*YOUR OBJECTIVE*.
Using the text on highway safety funding in New York State, answer these questions.
(a) How many projects does the $79.3 million cover?
(b) Between which two streets will the median tip extensions be installed along Adam Clayton Powell, Jr. Blvd?
(c) Over what period does Congresswoman Louise M. Slaughter say motor vehicle fatalities were cut in half?
[SELECTED EXCERPT Boundary: Start]
Congressman Charlie B. Rangel said, "The $79.3 million secured through the federal Highway Safety funding for 37 projects throughout New York State will have an immediate positive impact on the quality of highway safety for pedestrians and motorists, and create jobs. I'm very pleased to join Governor Cuomo and Mayor De Blasio's Vision Zero initiative to reduce potential vehicular and pedestrian fatalities and injuries. The installation of median tip extensions to create pedestrian refuges along our famous Adam Clayton Powell, Jr. Blvd from West 117th Street to West 110th Street will aesthetically enhance and improve the quality of life and safety for Central Harlem residents, as well as for those traveling and passing through."

Congresswoman Louise M. Slaughter said, “The reason I fight for federal investments in Monroe County’s road safety is to help save lives, support jobs in the construction sector, and enhance our region’s economy. We have made significant improvements in New York’s road safety, cutting motor vehicle fatalities in half from 1990-2009, but we can never do enough to keep our neighbors safe on the roads.”
[SELECTED EXCERPT Boundary: End]
[RECORDED DATA Boundary: Start]
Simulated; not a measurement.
{"formula": "Ba2CaIn2O6", "space_group": "I4/mmm", "property": "refractive index and optical absorption", "method": {"name": "r²SCAN by independent particles, moved to HSE06's gap, without excitons, local fields, phonons or spin–orbit coupling", "program": "dft", "known_error": "In our tests on 54 crystals with direct gaps over 1.2 eV, it missed the refractive index measured below the gap by 3% on average, while Abbe numbers were about a quarter too high, and absorption near the edge was often only half the measured."}, "notes": ["The onsets share the error of HSE06's gap. In our tests on 31 oxides and halides of Zn, Cd, Ga, In, Ge, Sn or Sb, HSE06's gap was nearly always narrower than the measured one, by 0.55 eV on average.", "The remaining notes are on the crystal's structure and ground state.", "The gap of an oxide of Zn, Cd, In or tetravalent Sn in r²SCAN is often half the real one."], "caution": "Some of these results are doubtful; see the notes after them.", "values": {"refractive_index_at_long_wavelengths": 1.97, "electronic_permittivity": 3.88, "refractive_index_at_589_nm": 2.03, "refractive_index_at_589_nm_by_polarisation": {"across c": 2.04, "along c": 2.01}, "birefringence_at_long_wavelengths": 0.025, "birefringence_at_589_nm": 0.03, "abbe_number": null, "onset_of_direct_absorption_at_1_per_μm_eV": 3.17, "onset_above_band_gap_eV": 0.89, "onset_of_direct_absorption_at_10_per_μm_eV": 5.29, "direct_absorption_at_589_nm_per_μm": 0, "efficiency_of_an_ideal_solar_cell_0.5_μm_thick_by_direct_absorption_percent": 2.0}, "structure": {"cell": {"a": 4.124, "c": 20.668}, "sites": [["Ba", "4e", 0, 0, 0.1803], ["Ca", "2a", 0, 0, 0], ["In", "4e", 0, 0, 0.4074], ["O", "4e", 0, 0, 0.3054], ["O", "8g", 0, 0.5, 0.0725]], "relaxed_in": "r²SCAN", "starting_structure": "a calculated one from the Open Quantum Materials Database"}, "ground_state": {"method": "r²SCAN", "program": "dft", "energy_above_hull_meV_per_atom": 35, "magnetic_order": "none"}, "notes_on_the_results": {"notes": ["Every transition is moved up by 0.89 eV, which makes the least direct gap 3.10 eV, as in HSE06. The band gap in HSE06 is 2.29 eV, and without phonons nothing is absorbed between the two.", "The transition across r²SCAN's least direct gap, at Γ, is allowed: its Kane energy 2|p|²/m is 1.17 eV, as a mean over polarisations (0.00 across c and 3.5 along c).", "Some polarisation reaches 1 per μm at 3.11 eV, and at 3.32 eV all of them do, a spread of 0.21 eV. By axis, it is first reached at 3.32 eV across c and 3.11 eV along c.", "Up to 10 eV, the mean ε₂, smoothed, has peaks of 1.0 at 3.7 eV and 5.1 at 8.1 eV.", "The mean index rises by 0.0508 from 656 to 486 nm, for an Abbe number of 20.2, which doesn't count, since with phonons the crystal would absorb some of that light across its indirect gap.", "Sunlight (AM1.5G) offers 9.2 mA/cm² above the band gap of 2.29 eV, of which a film 500 nm thick on a mirror, with no reflection at its front, absorbs 1.1 by direct transitions. With only the radiative loss of a perfect absorber with that gap, a film's efficiency would be 2.0%. With so indirect a gap a real film also absorbs with a phonon's help, as silicon does, and could be far more efficient."]}, "run_times": {"this_property": ["HSE06 single point with band energies (11 atoms, 64 k-points, bands at 1 k-point): 21 s on 16 vCPUs (AMD EPYC).", "r²SCAN single point with independent-particle optics, 2 runs (11 atoms, 100 k-points): 10 s (1 k-point for the optics, 32 empty bands) and 2.3 min (52 empty bands) on 4 vCPUs (AMD EPYC).", "Together these used 16 vCPU-minutes."]}}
[RECORDED DATA Boundary: End]
*PROBLEM SOLUTION*.
(a) 37
(b) West 117th Street and West 110th Street
(c) 1990-2009